I’d also buy some land in the middle of nowhere and build my “dream house.” In high school I designed a huge self reliant home based on the house in Heinlein’s “Friday” that the main character used as a hideaway in one section of the book---complete with escape route through the hot tub.  Of course, being a “stoner” at the time, it had a big hydroponics room several levels down---I think I’ve outgrown that idea though---you know, responsibilities, ethics and all that.... :) Now it would have to have a gym/exercise room though, because all of the cooking I’d be doing would be a detriment to my potentially more generous physique.

There’s more--but I have to go down to the courthouse now and write a $1200 check for my property taxes before it closes.  Did I mention liberal asshats?....

#4  Posted by Janna United States on 04/04 at 01:17 AM -

Move to AZ, move to AZ!! I know a few FABULOUS people who live there HA HA HA

Plus I remember the trip you took here and how good it Donna.

Yes it gets hot but air conditioning and a swimming pool are godsends at that time.

If you want snow in winter, you can drive a few hours north. There is camping, spring training baseball, hardly any rain, I love it here.

Come live by me!!!

And Jim, you would then be that much closer to help corrupt my sons :-)

#5  Posted by Janna United States on 04/04 at 01:20 AM -

Now as to my answer to that question...I have a few charities that I would love to start. I would first take care of my family...my parents could retire, my sister and her family would have all the house they need. My sister just had her 9th child on the 1st...yes 9th!!
All my brothers would have homes paid for.

Of course I would get a nice home for me and the boys as well.

But I would start a few charities that would provide services that I truely think are needed her in AZ and perhaps be able to take them nation wide where they could do some good things.

That is what I would do if I was indepentantly wealthy

#6  Posted by ErikTheRed United States on 04/04 at 02:18 AM -

My usual farcical response to a question like this:

Your mom.

Ryley R. Hayes#7  Posted by Ryley R. Hayes United States on 04/04 at 10:55 PM -

San Diego, California. More specifically, the Scripps Ranch area.

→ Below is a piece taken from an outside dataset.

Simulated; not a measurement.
{"formula": "IrI2Cl", "space_group": "C2/m", "property": "effective masses", "method": {"name": "r²SCAN+rVV10 without spin–orbit coupling or phonons, as the bare bands' conductivity masses, averaged over each edge's carriers at 300 K", "program": "The DFT code and BoltzTraP2 26.3.1", "known_error": "In our tests against HSE06 with spin–orbit coupling, r²SCAN's mean masses were 8% off for the electrons of 12 semiconductors and 13% off for the holes of nine, which were mostly too light."}, "notes": ["The layers lie in the ab plane.", "A carrier's mass is the harmonic mean over directions.", "The distance to the next band is the least at one k-point, among the states within 0.1 eV of the edge.", "Spin–orbit coupling on its heavy atoms can change the masses markedly.", "Coordinates of k are in the reciprocal axes of the conventional cell.", "The remaining notes are on the crystal's structure and ground state.", "In our tests on compounds of Rh, Ir, Pd, Pt or Au with oxygen or a halogen, the gap in r²SCAN+rVV10 was typically 30 to 50% narrower than HSE06's, which may itself be too wide."], "structure": {"cell": {"a": 6.719, "b": 11.167, "c": 6.713, "beta": 108.14}, "sites": [["Ir", "4g", 0, 0.1611, 0], ["I", "8j", 0.2437, 0.3261, 0.2325], ["Cl", "4i", 0.1987, 0, 0.2074]], "relaxed_in": "r²SCAN+rVV10", "starting_structure": "a calculated one, made by putting other elements into a structure from the Materials Project or the Crystallography Open Database and relaxing it with the learned potential PET-OMat"}, "values": {"electron_mass_mₑ": 1.1, "electron_masses_by_direction_mₑ": {"at 4° from [101]": 0.7, "along b": 0.96, "at 4° from [10−1]": 3.5}, "electron_mass_within_layers_mₑ": 1.1, "electron_density_of_states_mass_mₑ": 1.7, "effective_density_of_conduction_states_at_300_K_per_cm3": 5.4e+19, "conduction_bottom_at": "near k = (0.06, 1, 0.41)", "distance_to_the_next_conduction_band_eV": 0.24, "hole_mass_mₑ": 2.5, "hole_masses_by_direction_mₑ": {"at 4° from the normal to the bc plane": 1.9, "along b": 2.4, "at 4° from c": 3.6}, "hole_mass_within_layers_mₑ": 2.2, "hole_density_of_states_mass_mₑ": 3.8, "effective_density_of_valence_states_at_300_K_per_cm3": 1.8e+20, "valence_top_at": "zone-boundary point k = (0.5, 0.5, 0)", "distance_to_the_next_valence_band_eV": 0.36}, "ground_state": {"method": "r²SCAN+rVV10", "program": "dft", "energy_above_hull_meV_per_atom": 18, "magnetic_order": "none"}, "run_times": {"this_property": ["r²SCAN+rVV10 single point with band energies, 2 runs (8 atoms, 36 k-points): 12 s (bands at 1 k-point) and 19 s (bands at 67 k-points) on 4 vCPUs.", "r²SCAN+rVV10 single point with band energies, 4 runs (8 atoms, 36 k-points): from 9 s (bands at 262 k-points) to 26 s (bands at 289 k-points) on 16 vCPUs (Intel Xeon), summing to 71 s.", "BoltzTraP2, band interpolation and Boltzmann transport (8 atoms, 6 bands, 578 irreducible k-points): 8 s on 4 vCPUs (AMD EPYC).", "Together these used 22 vCPU-minutes."]}}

What could be better though? The temperature is always above 70, and only rarely gets above 90, and only has a bit of humidity (not oppressive like the southeast).

Arizona isn’t bad though. Even those murderous months are not too unbearable. I’d rather deal with 110 and dry as hell then 90 and like a sauna, like we get up here in New England.

I’d say Phoenix is populated for a reason. It stays warm year round, but it’s doesn’t get over the top heat as often as Tuscon. Definitely don’t live near any rivers, as the humidity does pick up near them, and there can be nasty floods. Don’t live in Yuma, it smells like cow shit. The whole city.